While updating, I noticed that the package grub-pc  also was upgraded, apparently a new bootloader (or bootloader configuration) was installed. This made me feel uncomfortable, since I didn’t know if the server would reboot after this upgrade. So, because of the saying “The devil you know is better than the devil you don’t know” (and a desire to sleep peacefully at night!) I decided to reboot the server and see what would happen. To my big dismay, it did not come online. SSH connections failed with “Port 22: Connection refused” .

I panicked and asked the Hetzner Support (which is very responsive and supportive btw!) to install a LARA Remote Console so that I could see the text output of the booting screen. After some regular startup text, the screen became blank. I panicked even more and took immediate steps to move all data to a new server. It took me 6 hours to complete the most important parts, and another full week of restless work to finish it. We will see that it was not neccessary.
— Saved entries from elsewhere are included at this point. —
{"formula": "rhombohedral GaAl3PSb3", "sg": "R3m", "case": "(11-20) slab, 10.6 Å film", "xc": "HSE06 hybrid DFT", "remark": "doubtful: it includes the strain energy of another functional's geometry", "γ_surf [J/m2]": 0.55}
{"formula": "tetragonal CaLa2Pd2", "sg": "P4/mbm", "case": "(100) slab, 11.9 Å film", "xc": "WC", "remark": "doubtful: it includes the strain energy of another functional's geometry", "γ_surf [J/m2]": 1.14}
{"formula": "ScAgTe2", "sg": "P-3m1", "case": "(10-10) surface, 10.8 Å film", "xc": "r2SCAN+D3(BJ)-ATM", "γ_surf [J/m2]": 0.62}
{"formula": "Nb5IrRh4", "sg": "P4/mmm", "case": "(110) surface, 6.0 Å film", "xc": "r2SCAN+D3(BJ)-ATM", "remark": "doubtful: it includes the strain energy of another functional's geometry", "γ_surf [J/m2]": 2.89}
{"formula": "tetragonal Ba4MgIn", "sg": "P4/mmm", "case": "(110) slab, 9.0 Å film", "xc": "r2SCAN meta-GGA", "γ_surf [J/m2]": 0.40}
{"formula": "alpha-nickel(II) sulfide", "case": "(10-10) slab, 8.8 Å film", "xc": "DFT-LDA", "γ_surf [J/m2]": 0.93}
{"formula": "V5RhPt4", "sg": "P4/mmm", "case": "(110) surface, 5.7 Å film", "xc": "HSE12s", "remark": "doubtful: it includes the strain energy of another functional's geometry", "γ_surf [J/m2]": 2.83}
{"formula": "rhombohedral Nb2V3Mo2", "sg": "R-3m", "case": "(10-11) slab, 3.7 Å film", "xc": "SevenNet-0 (machine-learned potential)", "γ_surf [J/m2]": 2.80}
First-principles data

compound, case, theory, remark, co-adsorption energy of both molecules before reaction (negative if bound) [eV], reaction energy from the separated reactants to the separated products [eV], "energy of the separated products relative to the separated reactants, at the most favourable site found [eV]", "reaction energy from the separated reactants to the adsorbed products, before desorption [eV]", energy required to desorb both product molecules into the gas phase [eV]
amorphous SiO2 with 4.1 OH per nm², "etch step (*O)SiF3 + HF(g) + HF(g) → *OH + HF(g) + SiF4(g) (HF breaking the last Si-O back bond, with a second HF as the proton's relay; once the site has reacted with 2 HF), at a site where one Si atom starts bonded to F at 1.57, F at 1.57, F at 1.57, O at 1.59 Å, 1.45 nm² cell", RPBE//r²SCAN+rVV10, "not checked against measurements; one patch of a glass that a learned potential made; one site of one small amorphous model; the surface is metastable, as it has a lower form", -0.78, -0.37, -0.26, -0.11, -0.27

Calculated properties

Ca$_{3}$Ag$_{8}$Bi (space group #160) was studied in DFT-r2SCAN, where its density of states at the Fermi energy including spin-orbit interaction equals 0.42 per eV per atom.
LaScPt (space group P4/nmm) was studied in DFT-r2SCAN, where its density of states at the Fermi energy including spin-orbit interaction equals 1.03 per eV per atom and its atomisation energy per atom including spin-orbit effects equals 5.32 eV per atom.
Within DFT-r2SCAN, BaPdAu (space group #187) is found to have a density of states at the Fermi energy including spin-orbit interaction of 0.35 per eV per atom.
Within DFT-r2SCAN, Pd13Sb2 (space group P-1) is found to have a density of states at the Fermi energy including spin-orbit interaction of 0.59 per eV per atom.
Within r2SCAN+rVV10, Cs$_{3}$PaNp$_{2}$Se$_{6}$ (space group #12) is found to have a density of states at the Fermi energy including spin-orbit interaction of 0.40 per eV per atom.
Within DFT-r2SCAN, Ta$_{4}$Nb$_{5}$V (space group #123) is found to have a density of states at the Fermi energy including spin-orbit interaction of 1.31 per eV per atom and an atomisation energy per atom including spin-orbit effects of 6.63 eV per atom.
Within DFT-r2SCAN, MgZrCoIr (space group #216) is found to have a density of states at the Fermi energy including spin-orbit interaction of 0.40 per eV per atom and an atomisation energy per atom including spin-orbit effects of 5.08 eV per atom.
La10Ge3Bi3 (space group P-62m) was studied in DFT-r2SCAN, where its density of states at the Fermi energy including spin-orbit interaction equals 0.65 per eV per atom.
CuAu (space group I41/amd) was studied in DFT-r2SCAN, where its density of states at the Fermi energy including spin-orbit interaction equals 0.29 per eV per atom.
Y2AuSb4 (space group P-4m2) was studied in r2SCAN+rVV10, where its density of states at the Fermi energy including spin-orbit interaction equals 0.39 per eV per atom.
Within DFT-r2SCAN, Mg$_{3}$AuAl$_{3}$Ge$_{2}$ (space group #189) is found to have a density of states at the Fermi energy including spin-orbit interaction of 0.20 per eV per atom.
RhIrO$_{4}$ (space group #65) was studied in DFT-r2SCAN, where its density of states at the Fermi energy including spin-orbit interaction equals 0.43 per eV per atom and its atomisation energy per atom including spin-orbit effects equals 4.84 eV per atom.
Pt8In2Bi (space group P4/mmm) was studied in DFT-r2SCAN, where its density of states at the Fermi energy including spin-orbit interaction equals 0.41 per eV per atom.
Within DFT-r2SCAN, Ta$_{2}$MnNi$_{9}$ (space group #123) is found to have a density of states at the Fermi energy including spin-orbit interaction of 0.18 per eV per atom and an atomisation energy per atom including spin-orbit effects of 5.22 eV per atom.
Within DFT-r2SCAN, In3GaSn2 (space group Cmmm) is found to have a density of states at the Fermi energy including spin-orbit interaction of 0.44 per eV per atom.
Within DFT-r2SCAN, CaScAgSn (space group #216) is found to have a density of states at the Fermi energy including spin-orbit interaction of 0.53 per eV per atom.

1. SnGeSTe (space group Pm), -3% uniaxial strain along [010]: r²SCAN+rVV10 electron effective mass 0.30 electron masses
2. tetragonal CoErC (space group P4₂/mmc, no. 131), uniaxial strain ε = +0.8% along [100]: PBEsol spin polarisation near the Fermi level -76.20 %, largest spin moment on one atom 2.671 μB, uniaxial stress, positive in tension 2.651 GPa
3. rhombohedral Ga₄NAs₂Sb (space group R3m, no. 160): PBEsol density of states within about 0.2 eV of the Fermi level 0.087 states/eV per atom
4. tetragonal GaAlNi₄Ti₂ (space group P4/mmm, no. 123): PET-OMat-S (machine-learned potential) formation energy -0.45 eV per atom
5. CoGe2 (space group C2/m): LDA density of states within about 0.2 eV of the Fermi level 0.503 states/eV per atom
6. Zr3Ni4Ge2Si2 (space group Immm), +3% biaxial strain in the (010) plane, other dimensions held: r²SCAN mean distance to the nearest neighbour 2.509 Å, shortest distance from Si to its first shell of neighbours 2.379 Å, longest distance from Si to its first shell of neighbours 2.406 Å
7. tetragonal Al₂CdTe₄ (space group P4̄2m, no. 111), cell parameters taken from ZnAl₂Te₄: SCAN0 calculated smallest direct gap 3.084 eV
8. Rb3AlF6 (space group I4/mmm): rSCAN electron effective mass 0.53 electron masses
9. orthorhombic Na₃PSe₄ (sodium tetraselenophosphate) (space group Pmn2₁, no. 31): AM05 electron effective mass 0.41 electron masses
10. MgZrCo2 (space group Fm-3m): LDA density of states within about 0.2 eV of the Fermi level 0.410 states/eV per atom, mean Fermi velocity 3.598 10⁵ m/s
11. orthorhombic AlGa₂N₂P (space group Imm2, no. 44): PBEsol extinction coefficient at 193 nm 2.209
12. tetragonal Cu₂ZnSnS₄ (copper zinc tin sulfide) (space group P4̄2c, no. 112): MACE-MPA-0 (machine-learned potential) formation energy -0.46 eV per atom; vs lab value: Cu2ZnSnS4 (I-4): formation enthalpy -468 kJ/mol (at 298 K, by reaction calorimetry from simple sulphides)
13. tetragonal AgAlSe₂ (silver aluminum diselenide) (space group P4̄m2, no. 115), biaxially strained by -3% in the (001) plane: PET-MAD-S 1.6 (machine-learned potential) volume 23.8 Å³ per atom; vs lab value: unstrained AgAlSe2 (I-42d): volume 23.83 Å³/atom (diffraction)
14. orthorhombic Ti₄CaSrO₈ (space group Amm2, no. 38): r²SCAN+D3(BJ) volume 10.9 Å³ per atom
15. rhombohedral SbAlO₃ (space group R3m, no. 160): HSE06 calculated smallest direct gap 4.311 eV, hole mass (harmonic mean over directions) 1.254 m_e, median energy of the optical transitions 8.733 eV
16. monoclinic Ge₄Se₃Te (space group Pm, no. 6), uniaxial strain ε = -1.6% along [010]: evGW@r²SCAN calculated band gap 0.99 eV
17. trigonal Al₂Rh₃Ni₂Nb (space group P3m1, no. 156): r²SCAN volume 13.9 Å³ per atom
18. cubic SnCoMn₂ (space group F4̄3m, no. 216): HSE06 calculated band gap 0.00 eV
19. monoclinic Pt₃CoCa₂ (space group C2/m, no. 12): PET-OMat-S (machine-learned potential) volume 18.0 Å³ per atom
20. cubic Ru₇Rh (space group Fm3̄m, no. 225), cell parameters taken from RhCo₇: LDA (VWN) density of states within about 0.2 eV of the Fermi level 0.728 states/eV per atom
21. orthorhombic AgRu₅MoW (space group Amm2, no. 38), biaxially strained by +1.6% in the (001) plane: r²SCAN volume 14.7 Å³ per atom
22. tetragonal Tl₂Ni₂PtIrTi₂ (space group P4̄m2, no. 115): HSE06 volume 15.6 Å³ per atom
23. LaAgSbF (space group P4/nmm): PBEsol volume 20.5 Å³ per atom
24. HfAuZn4 (space group P6/mmm), -2.4% uniaxial strain along [0001]: HSE06 calculated band gap 0.00 eV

DFT results

With GGA-PBEsol, we obtain for galena (PbS) in Fm-3m a bulk modulus of 60 GPa. As measured, PbS (Fm-3m) has a bulk modulus of 58.6 GPa (galena, single crystal, 298 K, adiabatic).
Calculations on AlBAs2 in #115 (+2% biaxial strain in the (001) plane) with GGA-PBEsol yield an average volume per atom of 18.4 Å³/atom.
With r²SCAN, we obtain for Ru3Rh in #221 (remark: doubtful) an alloy formation energy referenced to the Fm-3m phases of rhodium and ruthenium of -8.992 meV per atom.
Calculations on hcp rhenium (+2.4% biaxial strain in the (0001) plane) with r²SCAN yield a ρ(300 K) of 26.8 uOhm cm. Experiment gives unstrained Re (hcp, P63/mmc) a resistivity of 18.9 μΩ cm (295 K).
Calculations on MoP in P-6m2 (-1.5% uniaxial strain along [1-100]) with GGA-PBEsol yield a ρ(300 K) of 10.1 uOhm cm.
With mBJ, we obtain for Na4I3Cl in Pm-3m an average electron effective mass of 0.38 m_0.
With PET-MAD-S 1.6 (machine-learned potential), we obtain for lithium in #229 (at 1 GPa) an average volume per atom of 19.9 Å³/atom. As measured, Li (Im-3m) at ambient pressure has a volume of 21.63 Å³/atom (293 K, diffraction).
Calculations on YGaN2 in P-4m2 with LAK yield an average volume per atom of 15.1 Å³/atom.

Most regular servers at the Hetzner datacenter are running Software RAID. It seems that after a reboot (especially if you send a Hardware Reset) the OS needs some time to re-sync or check the file system. I am not sure what caused the delay in my case. Re-syncing the entire RAID array can take up to 1-2 hours, depending on your hardware and disc space.

So, wait at least 1 hour for it to come online, especially after a hardware reset! When you activate Hetzner’s Rescue system (which is very good btw!) it will stay active for a minimum of 1 hour, so your server will be down for 1 hour at least, in any event. So you are not losing much by waiting a bit longer.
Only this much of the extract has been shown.